Founders and their families excel at working IN the business, bringing a passion for the operations seldom-rivaled in non-family businesses. But working ON the business is often a hard fought battle. However, successful family businesses with an eye on the future aim to strike a balance between working IN and ON the business, the growth model made popular in Michael Gerber’s The E-Myth. Taking a page from publicly traded organizations large and small, family businesses invest in regular forward-focused planning, including the often overlooked and undervalued process of working on the business of transition. When the time comes to hand over the reins to the next generation, both the business and family are ready. This readiness extends beyond the current CEO and incoming heir, to the broader family including those actively involved in the business and those who are not part of the day-to-day operations. In family businesses that have successfully navigated the business of transitioning leadership from one generation to the next, two themes rise to the surface: continuity and communication.

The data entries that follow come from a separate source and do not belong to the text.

cubic CdTe (100)/cubic BP (110) heterostructure
functional: ML-r2SCAN+rVV10 with HSE06 band edges
valence band step from BP to CdTe: -0.14 eV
ML-RPBE predicts that the (110) surface of V12WN3 in P-1 has an E_ads of CO (RPBE) of -2.53 eV.
ML-r²SCAN gives a VNbN2(10-14) slab in R-3m, No. 166 an adsorption energy E_ads of O at the r2SCAN level of -0.90 eV.
ML-RPBE predicts that the (001) surface of NaCo2Se2 in I4/mmm has an Ead of O using RPBE of 1.48 eV.
ML-RPBE predicts that the (010) surface of Na4Li2TiGe2Se9 in Pna21 has an Ead of C using RPBE of 4.61 eV.
ML-RPBE predicts that a Ti3MoN5(11-22) slab in P-6m2, No. 187 has an Ead of N using RPBE of -0.11 eV.
an ML model of the study of adsorption in HSE06+D4 (starting from r2SCAN's structures) predicts that a BeCa(O2)2(310) slab in C2/m, No. 12 has an adsorption energy of fluorine from HSE06 with the D4 dispersion correction of 0.57 eV.
ML-r²SCAN predicts that the (11-1) surface of V5O8 in C2/m has an adsorption energy E_ads of H at the r2SCAN level of 0.00 eV.
ML-r²SCAN gives a Ho3Sb(110) slab in P42/n, No. 86 an adsorption energy E_ads of H at the r2SCAN level of -1.13 eV.
ML-r²SCAN predicts that a HfV3Ga2C2(10-10) slab in P3m1, No. 156 has an adsorption energy E_ads of O at the r2SCAN level of -1.90 eV.
ML-r²SCAN predicts that an InB3As4(001) slab in I-42m, No. 121 has an adsorption energy E_ads of Cl at the r2SCAN level of -1.10 eV.
an ML model of the study of adsorption in HSE06 (starting from r2SCAN's structures) gives a Sr6SnZrO2(110) slab in Fm-3m, No. 225 an E_ads of CO (HSE06) of -1.74 eV.
ML-RPBE predicts that a PdNi2Si2(011) slab in Pnma, No. 62 has an Ead of S using RPBE of -0.96 eV.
According to an ML model of a dielectric-dependent hybrid + SOC, PbHfO3/BaSnO3 grown on NaTa0.75Nb0.25O3(001) (remark: this method failed a lab check) has a conduction band lineup (BaSnO3 measured from PbHfO3) of -0.74 eV.
According to ML-PBEsol, the (11-20) facet of rhombohedral Cu4InP10 (space group R3m) has an E_surf of 0.80 J/m².
At the ML-r2SCAN+rVV10 level, Ta(110) on Si-ended W5Si3(110) (W5Si3 structure) (remark: this method failed a lab check) shows a separation work of 4.41 J/m².
According to ML-r2SCAN+rVV10, Se-Ag glass (7 at.% Ag, balance Se) (remark: a learned potential made the glass) has a mass density ρm of 4.65 g/cc.
According to ML-r2SCAN, monoclinic AgYV2O7 (space group C2) has a static relative permittivity of 12.2.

Rife with emotions and speculation, poorly executed succession planning can stall an organization’s performance for months or even years. To overcome this potential derailing, family businesses are shifting their focus from succession to continuity. They look beyond the pure act of transition from the current CEO to the next-in-line leader to establishing business practices that contribute to the company’s long-term success.

Build an External Advisory Board – It can be lonely at the top and many founders or CEOs are hesitant to share challenges or problems with their family members to spare them the worry or to avoid the perspective of ‘not having all the answers’. Advisory boards are an excellent way for family businesses to seek guidance, particularly in times of unexplored business opportunities such as mergers, acquisitions or expansion. Advisory boards tend to be smaller than governing boards and play a different role by making non-binding recommendations. When populating an advisory board, consider: experience relevant to the company’s industry and line of business, passion, fit, customer or supplier insight, advisory experience, availability and credentials.

Revisit Succession Readiness Annually – Traditionally, the transition from single founder to heir may have been relatively straight-forward, depending on the number of children and how each child had been groomed for succession. However, subsequent generational transition can be muddy, with each generation vying for their children to be part of the business. First born is no longer guaranteed the corner office. Nor can a family business ignore the fact that the deemed successor is rarely ready to capitalize on unforeseen business opportunities. Annually, the senior leadership team should revisit the 3-5 year growth strategy and assess the potential heir’s readiness to lead the company in the desired direction. Some questions to consider:

  • Does transition make sense now, given the potential business opportunities?
  • What skills and experience will the business need in the next 3 to 5 years?
  • Is there a family member with these skills and will they be ready to take over in the succession timeframe?
  • Do we need to bring in someone externally to lead the company until Junior is ready?
  • How can we help Junior successfully execute in unchartered territory?
  • What development or support should we provide Junior to lead the company through the next phase?
  • When will transition happen?
  • What’s the strategy for introducing Junior to key customers and external advisors?
  • What involvement should the outgoing CEO have in the company?
  • How will the transition be communicated internally and externally?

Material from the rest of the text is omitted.